Manan Ahmed, a Pakistani historian blogging at Chapati Mystery, describes him as having:
from most accounts, secured a niche similar to Glenn Beck in Pakistani media – combining ultra-nationalism with a taste for finding Zionist or Hindu involvement in the Pakistani sphere.
And the “500 Most Influential Muslims” listing for 2013-14 includes him:
One of the most influential television personalities in Pakistan, Zaid Hamid is a security consultant and strategic defence analyst by profession. He is also a popular political commentator, and is the founder of Brass Tacks, a Pakistani think tank on global politics. Hamid also hosts ‘BrassTacks with Zaid Hamid’ on News1 Channel Although he has been deemed by some as a conspiracy theorist, he maintains a substantial audience.

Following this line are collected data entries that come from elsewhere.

Relaxed structures: amorphous SiO2/HfO2 with an oxide layer of 75% Yb and 25% P

Each slab has the added oxide between SiO2 below and HfO2 above. Learned potentials melted, quenched and relaxed it. DFT then relaxed only its middle, for up to 12 steps.

A slab (Hf24O110P2Si24Yb6), relaxed in r2SCAN:
166
Lattice="10.5 0 0 0 10.5 0 0 0 29" pbc="T T F"
O 3.696 0.195 5.007
O 1.957 2.213 5.045
O 0.95 10.071 5.094
O 6.264 9.827 5.208
O 7.103 7.134 5.381
O 8.821 9.131 5.391
Si 2.177 0.62 5.468
O 6.562 4.452 5.475
O 9.173 5.46 5.471
O 1.336 4.87 5.561
O 0.394 7.495 5.722
O 3.919 3.954 5.82
Si 7.304 8.705 5.836
Si 5.102 0.3 5.864
Si 2.313 3.588 5.911
Si 7.601 5.665 5.918
Si 10.387 9.056 5.878
O 5.554 1.892 5.984
Si 0.138 5.901 6.072
Si 5.445 3.518 6.278
O 2.238 0.575 7.076
O 4.855 10.169 7.348
O 6.982 8.707 7.449
O 10.259 9.547 7.421
O 2.057 3.175 7.459
O 7.612 5.646 7.54
O 0.058 5.784 7.687
O 5.776 3.847 7.868
Si 1.889 1.726 8.143
Si 5.565 8.991 8.214
O 4.657 7.613 8.253
O 2.377 6.355 8.363
O 0.335 1.472 8.54
Si 6.919 4.729 8.672
Si 10.296 10.442 8.75
Si 0.976 5.793 8.984
O 8.061 3.738 9.182
Si 3.544 7.015 9.226
O 8.9 0.194 9.448
O 2.763 1.566 9.503
O 5.857 9.348 9.716
O 0.838 9.659 9.734
O 0.912 4.496 9.875
O 6.433 5.603 9.978
Yb 8.757 2.137 10.187
O 0.602 6.978 10.164
O 2.96 8.243 10.207
O 3.969 5.896 10.309
Si 1.334 8.388 10.545
Si 3.147 1.44 11.047
O 4.626 0.756 11.214
O 7.004 1.999 11.243
Si 5.346 5.759 11.163
Yb 5.19 9.007 11.552
O 3.204 2.894 11.772
O 10.07 2.868 11.824
Yb 0.154 4.991 11.78
O 2.176 0.496 11.944
Si 5.981 1.222 12.119
O 5.268 4.477 12.135
O 5.396 7.006 12.208
O 1.194 8.631 12.159
O 9.004 6.071 12.397
Si 4.36 3.362 12.801
O 6.374 10.292 12.79
Si 2.176 9.695 12.917
O 3.639 9.072 13.108
O 8.771 1.009 13.252
O 5.279 2.135 13.278
Si 9.719 2.266 13.274
O 1.305 5.408 13.457
Si 8.407 6.565 13.772
O 7.666 7.967 13.777
O 0.593 1.811 14.097
O 9.28 3.58 14.141
O 3.618 3.872 14.156
Yb 7.894 9.938 14.305
O 1.619 10.106 14.403
O 7.387 5.423 14.457
Yb 4.407 7.532 14.48
O 9.59 6.523 15.013
P 0.768 0.678 15.136
Si 8.107 4.128 15.098
O 2.434 7.43 15.119
Hf 1.108 6.112 15.19
O 7.099 2.894 15.362
O 9.969 10.499 15.539
P 3.794 4.372 15.593
O 4.569 5.642 15.619
O 5.226 8.587 16.026
O 7.163 0.371 16.12
O 2.277 4.525 16.076
O 1.551 1.284 16.282
O 4.288 3.271 16.519
O 8.62 8.399 16.501
Si 7.356 1.887 16.593
O 8.73 4.519 16.563
Hf 8.882 6.547 17.091
O 8.882 1.727 17.236
O 0.343 6.822 17.447
Hf 2.198 2.878 17.515
Hf 8.82 10.053 17.479
O 6.741 2.6 17.93
O 6.801 6.781 17.89
Hf 5.398 8.273 17.875
O 3.54 1.542 18.242
O 0.442 3.178 18.21
O 3.421 7.611 18.221
O 0.185 9.739 18.213
O 7.043 9.403 18.269
Hf 9.062 3.322 18.575
Hf 1.52 8.1 18.627
Hf 4.965 3.088 18.744
O 3.174 4.149 18.753
O 8.693 5.257 18.977
O 5.592 4.72 19.637
O 5.08 9.753 19.615
O 8.783 10.396 19.674
Yb 3.62 5.981 19.788
Hf 7.067 6.094 19.811
Hf 3.551 0.471 19.932
Hf 0.241 0.568 19.915
O 1.929 9.763 19.871
O 9.19 2.276 20.206
O 1.758 7.071 20.238
Hf 7.133 9.532 20.236
O 1.766 1.794 20.319
O 5.045 1.963 20.346
O 5.409 7.284 20.265
O 8.239 7.74 20.278
O 7.016 5.949 21.949
O 0.01 0.699 21.953
O 3.507 0.699 21.952
O 7.011 0.7 21.952
O 0.011 5.948 21.951
O 3.514 5.95 21.952
O 7.017 3.228 22.149
O 0.014 8.477 22.146
O 3.514 8.478 22.146
O 7.013 8.477 22.144
O 0.014 3.227 22.15
O 3.515 3.227 22.152
Hf 1.763 2.115 22.438
Hf 5.266 2.117 22.437
Hf 8.764 2.115 22.438
Hf 1.764 7.366 22.434
Hf 5.263 7.366 22.432
Hf 8.764 7.365 22.431
Hf 0.014 4.701 23.538
Hf 3.515 4.701 23.539
Hf 7.017 4.704 23.537
Hf 7.012 9.95 23.536
Hf 0.012 9.951 23.537
Hf 3.513 9.953 23.537
O 1.761 0.747 23.911
O 5.261 0.748 23.908
O 8.762 0.748 23.913
O 1.765 5.996 23.907
O 5.266 5.997 23.906
O 8.764 6 23.909
O 1.763 3.555 23.966
O 5.268 3.557 23.963
O 8.765 3.558 23.963
O 1.763 8.806 23.959
O 5.264 8.806 23.96
O 8.761 8.807 23.956

A slab (Hf24O110P2Si24Yb6), relaxed in r2SCAN:
166
Lattice="10.5 0 0 0 10.5 0 0 0 30" pbc="T T F"
O 6.327 1.685 5.549
O 8.274 3.358 5.468
O 5.627 4.313 5.783
O 10.084 5.055 5.877
O 4.597 10.316 5.909
O 1.891 0.118 6.008
Si 6.782 3.162 6.04
O 0.167 2.249 6.182
Si 9.652 3.538 6.324
O 1.067 7.062 6.33
O 9.02 7.674 6.349
O 9.786 10.264 6.309
O 7.184 9.766 6.411
Si 5.993 0.391 6.477
O 3.271 8.268 6.549
O 3.303 5.57 6.624
Si 3.222 9.884 6.629
Si 0.534 0.724 6.711
Si 10.114 6.482 6.687
Si 8.67 9.215 6.84
Si 4.653 4.762 7.049
Si 2.508 6.942 7.041
O 6.888 3.154 7.668
O 4.352 3.371 7.885
O 9.363 3.619 7.907
O 5.704 0.952 8.001
O 5.41 5.811 8.015
O 3.261 10.345 8.181
O 0.81 0.624 8.341
O 9.987 6.098 8.279
Si 5.638 2.513 8.474
O 8.748 9.251 8.461
O 2.224 7.022 8.634
Si 9.175 4.836 8.946
O 6.569 7.898 8.959
Si 2.168 0.381 9.231
O 7.698 5.417 9.21
Si 6.348 6.304 9.214
O 2.789 1.897 9.631
Si 7.743 8.84 9.639
O 5.342 2.461 10.073
Si 1.97 6.739 10.177
O 6.924 10.051 10.28
O 9.588 4.266 10.399
O 1.337 5.303 10.512
O 5.686 5.939 10.636
O 0.894 7.885 10.569
Si 3.811 2.581 10.699
O 1.788 10.387 10.729
O 8.739 8.239 10.806
O 3.326 6.808 11.028
O 3.746 4.135 11.132
Si 0.094 4.913 11.487
Si 4.359 5.624 11.516
Si 10.108 7.805 11.525
Si 6.881 10.365 11.866
O 3.245 1.741 12.09
O 9.95 6.306 12.076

It is unlikely that Zaid Hamid would be enthusiastic about Ahrar-ul-Hind, since they are a TTP offshoot and Hamid has decried the TTP as khwarijites, ie sectarian extremists — and also because Hamid clearly sees himself as the leader of the Ghazwa, and Maulana Umar Qasmi, the emir of Ahrar-ul-Hind, is not Syed Zaid Zaman Hamid.
Nevertheless, the appearance of a group specifically not affiliated with Hamid, but preaching the Ghazwa, may in fact represent a more serious and bdeadly version of Hamd’s vision — for as Omar Ali notes:
What Zaid Hamid is saying is just an extreme version of the mainstream Paknationalist framework.
Also of possible note in this context is the late, brilliant, not always reliable Syed Saleem Shahzad‘s interview with Ilyas Kashmiri in Asia Times [Note: 2 pp.], in which the following exchange took place:
“So should the world expect more Mumbai-like attacks?” I [Shahzad] asked.
“That was nothing compared to what has already been planned for the future,” Ilyas replied.
Once again, Bill Roggio noted this particular exchange (making this a triple hat-tip) — though his focus was more on Kashmiri’s interest in the American “far enemy” — in his report on LWJ, Asia Times interviews al Qaeda commander Ilyas Kashmiri.
Tying Ilyas Kashmiri and AQ’s 313 Brigade more closely into the “Ghazwa e-Hind” context from an Indian perspective, we have this article from Rediff News in 2009:
Ilyas Kashmiri’s Ghazwa-e-Hind plans to spread terror in India
Last updated on: October 16, 2009 20:47 IST
Dreaded terrorist Ilyas Kashmiri runs Al Qaeda’s 313 Brigade. A few weeks ago the United States declared that Kashmiri had been killed in a drone attack. However, Kashmiri resurfaced with an interview to Asia Times this week, declaring he had survived the attack.
In the interview Kashmiri said the 26/11 Mumbai attacks were nothing compared to what was really planned. While India has maintained that the attacks were masterminded by the Lashkar-e-Tayiba, Kashmiri’s statement has come as a surprise.
Syed Saleem Shahzad, chief of Asia Times’s Pakistan bureau who interviewed Kashmiri, told rediff.com that the 313 Brigade is Al Qaeda’s commando force which trains youth for terrorist operations.
Indian Intelligence Bureau sources suspect Kashmiri is planning terror strikes on the lines of the Mumbai attacks, but much larger in scope.
Kashmiri’s statements indicates that the 313 Brigade was involved in the Mumbai attacks. Indian intelligence sources believe that while the Lashkar undertook a major part of the operation, including identifying the terrorists who participated in the attack, the 313 Brigade was also involved.